Transcribe only the lines of the listing below from the one holding "228.4 meV per atom" through the one holding "V/N 13.9 A^3/atom", inclusive, without any change.

/---

formula  symmetry  system  lab value  theory  remark  result
RbCuTiN2  P-4m2  -0.8% biaxial strain in the (110) plane  -  PBE  -  calculated Eg 0.97 eV
LaBiSc2O6  I-42m  -  -  PBEsol  doubtful  hole eff. mass (directional harmonic avg.) 1.232 m_e
CaFeCO2  P4/mmm  -  -  LAK  -  DOS within ~0.2 eV of EF 0.187 states/eV per atom; spin polarisation of the electronic states near the Fermi level 38.22 %; highest spin moment of any atom 3.039 μB
Cs4SnS4  P-43m  -  -  PET-MAD-S 1.6 (machine-learned potential)  -  longitudinal sound speed in the polycrystalline material 2.679 km/s; transverse acoustic velocity vT in polycrystalline form 1.546 km/s; Debye temperature from elastic constants 151.5 K
KI  Fm-3m  -1.5% uniaxial strain along [110]  unstrained KI (Fm-3m): volume = 44.09 Å³/atom (diffraction)  PBEsol+D3(BJ)  -  V/N 39.8 A^3/atom
ZrV2SSe5  P3m1  -3.6% biaxial strain in the (0001) plane, other dimensions held  -  LDA  -  net magnetic moment μ 0.04 μB/atom
LuPtSn  P-62m  -  -  rSCAN  -  calculated Eg 0.00 eV
Ba2SrSn3O9  P-3m1  -  -  rigid-ion Morse (force field)  without LO-TO splitting  highest optical phonon frequency at Γ 808 cm^-1
zinc-blende Si0.5Ge0.5  -  -1.5% biaxial strain in the (001) plane  -  PBEsol  -  V/N 20.8 A^3/atom
KPdIn  F-43m  at 4.5 GPa  -  LDA  -  DOS within ~0.2 eV of EF 0.497 states/eV per atom
CsCl-type NiMn  -  at 1.5 GPa  NiMn (L1_0, P4/mmm) at ambient pressure: band gap = 0 eV (a metal, no gap)  PBEsol  -  calculated Eg 0.00 eV
tetragonal Bi2Pd  -  -3.6% uniaxial strain along [110]  -  LDA  -  DOS within ~0.2 eV of EF 0.398 states/eV per atom; average Fermi velocity 9.128 10⁵ m/s; uniaxial stress (+ tensile, − compressive) -2.083 GPa
wurtzite ZnO  P63mc  -  band gap = 3.35 eV (wurtzite, 300 K, direct)  GW (G0W0 from PBE)  -  calculated smallest direct gap 1.942 eV
ordered K0.5Li0.5TaS3  R3  -  -  PBEsol  -  effective mass of electrons 0.46 m_e
zinc-blende VN  F-43m  -  -  TPSS  -  DOS within ~0.2 eV of EF 1.148 states/eV per atom; average Fermi velocity 2.306 10⁵ m/s; spin polarisation of the electronic states near the Fermi level 64.85 %; highest spin moment of any atom 0.954 μB; total energy with respect to the NaCl-type structure 228.4 meV per atom
ordered In0.5Ga0.25Al0.25P  R3m  -  -  PBEsol  -  hole eff. mass (directional harmonic avg.) 0.215 m_e
PtPdNi2Si4  Pm  -1.2% biaxial strain in the (010) plane  -  PBE  -  V/N 13.7 A^3/atom
Ta2Nb4AsP5  Cm  -1% uniaxial strain along [010]  -  r²SCAN  -  strain-induced change in total energy 1.355 meV per atom; uniaxial stress (+ tensile, − compressive) -2.503 GPa
NiMg  Pm-3m  -  -  PET-MAD-S 1.6 (machine-learned potential)  -  V/N 13.6 A^3/atom
NaLaHf2O6  Fm-3m  -  -  PBE  -  V/N 13.9 A^3/atom
WMo3N4  P-3m1  -  -  PBE  -  cell length a 2.857 Å; cell length c 11.46 Å; mass per unit volume 10.82 g cm⁻³; mean nearest-neighbour distance 2.169 Å; shortest bond length from N to its first coordination sphere 2.148 Å; maximum first-shell N–neighbour separation r_max 2.213 Å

\---

Answer box »
zinc-blende VN  F-43m  -  -  TPSS  -  DOS within ~0.2 eV of EF 1.148 states/eV per atom; average Fermi velocity 2.306 10⁵ m/s; spin polarisation of the electronic states near the Fermi level 64.85 %; highest spin moment of any atom 0.954 μB; total energy with respect to the NaCl-type structure 228.4 meV per atom
ordered In0.5Ga0.25Al0.25P  R3m  -  -  PBEsol  -  hole eff. mass (directional harmonic avg.) 0.215 m_e
PtPdNi2Si4  Pm  -1.2% biaxial strain in the (010) plane  -  PBE  -  V/N 13.7 A^3/atom
Ta2Nb4AsP5  Cm  -1% uniaxial strain along [010]  -  r²SCAN  -  strain-induced change in total energy 1.355 meV per atom; uniaxial stress (+ tensile, − compressive) -2.503 GPa
NiMg  Pm-3m  -  -  PET-MAD-S 1.6 (machine-learned potential)  -  V/N 13.6 A^3/atom
NaLaHf2O6  Fm-3m  -  -  PBE  -  V/N 13.9 A^3/atom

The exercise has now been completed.